Secular Kemalists have compared him to Khomeini and fear that his
return to Turkey might turn Ankara into another Tehran. The governments
of Turkmenistan, Tajikistan and Uzbekistan are also weary and
suspicious of his "Turkish schools promoted by Islamic missionaries."
At the basis of Gulen’s teachings is the notion that state and religion
should be reconnected as they were in Ottoman times and that Turkey
should play the role of beacon for the Balkans and the republics in
the Caucasus. Through him a "neo-Nur" philosophy is integrated into
Turkish, if not pan-Turkic nationalism, which explains his success
among ethnically related Turkic peoples in post-Soviet Central Asia.
Through hundreds of private schools operating in the Central Asian
republics the Gulen movement is giving Turkey a new strategically
significant cultural and economic role and leading communities who
lost their own identity with the fall of Communism back to their
cultural and religious roots in Turkish culture and Islam.

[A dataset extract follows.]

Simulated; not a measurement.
{"formula": "Zn2GaAl6", "space_group": "C2/m", "property": "optical response and colour of a metal", "method": {"name": "r²SCAN", "program": "dft", "known_error": "In our tests on 21 metals, its reflectance near 633 nm missed the measured one by 4 percentage points in the median, but by 19 to 28 in copper, TiN and AuAl₂, and in an earlier test by 38 in VN."}, "notes": ["The spectrum is that of independent particles, without local fields or spin–orbit coupling. The free electrons' damping isn't calculated, but taken as 0.1 eV. The transitions between bands are smeared by 0.1 eV, and their lifetimes, which would smooth peaks and dips, are left out.", "A reflectance is a flat surface's at normal incidence, and the colour is that of its mirror reflection in daylight. They and ε are means over polarisations. The film is free-standing and has that mean ε, and the sunlight is AM1.5G. The sphere is far smaller than the wavelength, and a value for a range is a mean over photon energy.", "The lowest plasmon is taken as the first energy at which ε₁ rises through zero with an ε₂ under 2, or under 5 if that zero is sharp. The strongest peak of energy loss can lie far higher. Over 8 eV ε₁ often grazes zero, so the plasmon can be many eV wide, and another zero could have counted. Its energy hasn't been tested against measurement."], "structure": {"cell": {"a": 12.701, "b": 2.847, "c": 9.433, "beta": 120.15}, "sites": [["Zn", "4i", 0.3409, 0, 0.7085], ["Ga", "2a", 0, 0, 0], ["Al", "4i", 0.0433, 0, 0.7414], ["Al", "4i", 0.2344, 0, 0.109], ["Al", "4i", 0.3746, 0, 0.4508]], "relaxed_in": "r²SCAN", "starting_structure": "a calculated one from the Alexandria database"}, "values": {"unscreened_plasma_energy_of_free_electrons_eV": 9.32, "least_unscreened_plasma_energy_over_polarisations_eV": 8.84, "polarisation_of_plasmon_and_onset": "in the direction in which the crystal conducts best", "lowest_plasmon_eV": 14.81, "interband_onset_eV": null, "reflectance_percent": {"450 nm": 91, "550 nm": 91, "633 nm": 91, "650 nm": 91}, "permittivity_at_633_nm": {"ε1": -56, "ε2": 22}, "interband_ε2": {"0.5 eV": 246, "0.75 eV": 145, "1 eV": 93, "1.25 eV": 61, "1.5 eV": 46, "2 eV": 19, "3 eV": 5.6, "5 eV": 1.3}, "plasmonic_quality_−ε1/ε2_at_633_nm": 2.5, "colour_CIELAB": {"L*": 97, "a*": 0, "b*": 0, "C*": 0}, "sunlight_absorbed_by_an_opaque_piece_percent": 9, "daylight_through_a_10_nm_film_percent": 9, "width_of_hyperbolic_range_eV": 0.0, "absorption_of_a_small_sphere_in_water_um2_per_um3": {"400 to 700 nm": 2.5, "700 to 1350 nm": 0.76}, "mean_interband_ε2_from_800_to_2500_nm": 105}, "ground_state": {"method": "r²SCAN", "program": "dft", "energy_above_hull_meV_per_atom": 105, "magnetic_order": "none"}, "notes_on_the_results": {"notes": ["The free electrons' plasma energy is 9.32 eV (9.9 nearly perpendicular to the ab plane, 9.2 along b and 8.8 at 8° from a). The plasmon is given for light polarised in the direction in which the crystal conducts best. With the transitions between bands, the lowest plasmon lies at 14.81 eV, where that polarisation's ε₁ rises through zero and ε₂, with the free electrons' part, is 0.17.", "For light polarised in the direction in which the crystal conducts best, the ε₂ of the transitions between bands is already over 1 at 0.3 eV, the lowest energy that is looked at, so no onset is given. A clear window, in which it stays under 1 just above the plasmon, is looked for only where the plasmon lies under 5 eV.", "At 633 nm, depending on the polarisation, the reflectance runs from 88 to 93%, a contrast of 5 points.", "The absorption of a small sphere of it in water has no strong, clear peak between 0.5 and 5 eV, but rises to 29 μm² per μm³ by 5 eV. The sphere's plasmon needs ε₁ near −3.5 and a small ε₂."]}, "run_times": {"this_property": ["r²SCAN single point with independent-particle optics (9 atoms, 400 k-points, 76 bands, k·p interpolation between the k-points): 86 s on 4 vCPUs (AMD EPYC)."]}}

Following this approach Turksoy, an "International Organisation
for Development of Turkic Culture and Art", was set up in Ankara
in 1993. Created by the Turkish Ministry of Culture its goal is to
sponsor and coordinate initiatives within the "Turkic world." It came
into existence after the culture ministers of Turkey, Turkmenistan,
Kazakhstan, Kyrgyzstan and Turkish Republic of Cyprus as well as the
autonomous Russian republics of Tatarstan and Bašqortostan signed
an agreement of cultural cooperation.
According to the agreement, the new organisation was established
as a function of new emerging international relations in order to
back cultural restructuring in the Trans-Caucasus region and around
the world. More specifically, Turksoy’s goals are: to establish
friendly relations among Turkish-speaking peoples and nations;
explore, disclose, develop, and protect the common Turkic culture,
language, history, art, customs, and traditions as well as pass them
down to future generations and let them live forever; and develop
an environment that allows Turkic peoples to use a shared alphabet
and language.
Given Turkey’s predicament today, the country appears even more divided
between secularism and political Islam, torn between a desire to turn
towards Europe and the dream of becoming a pan-Turkic regional power.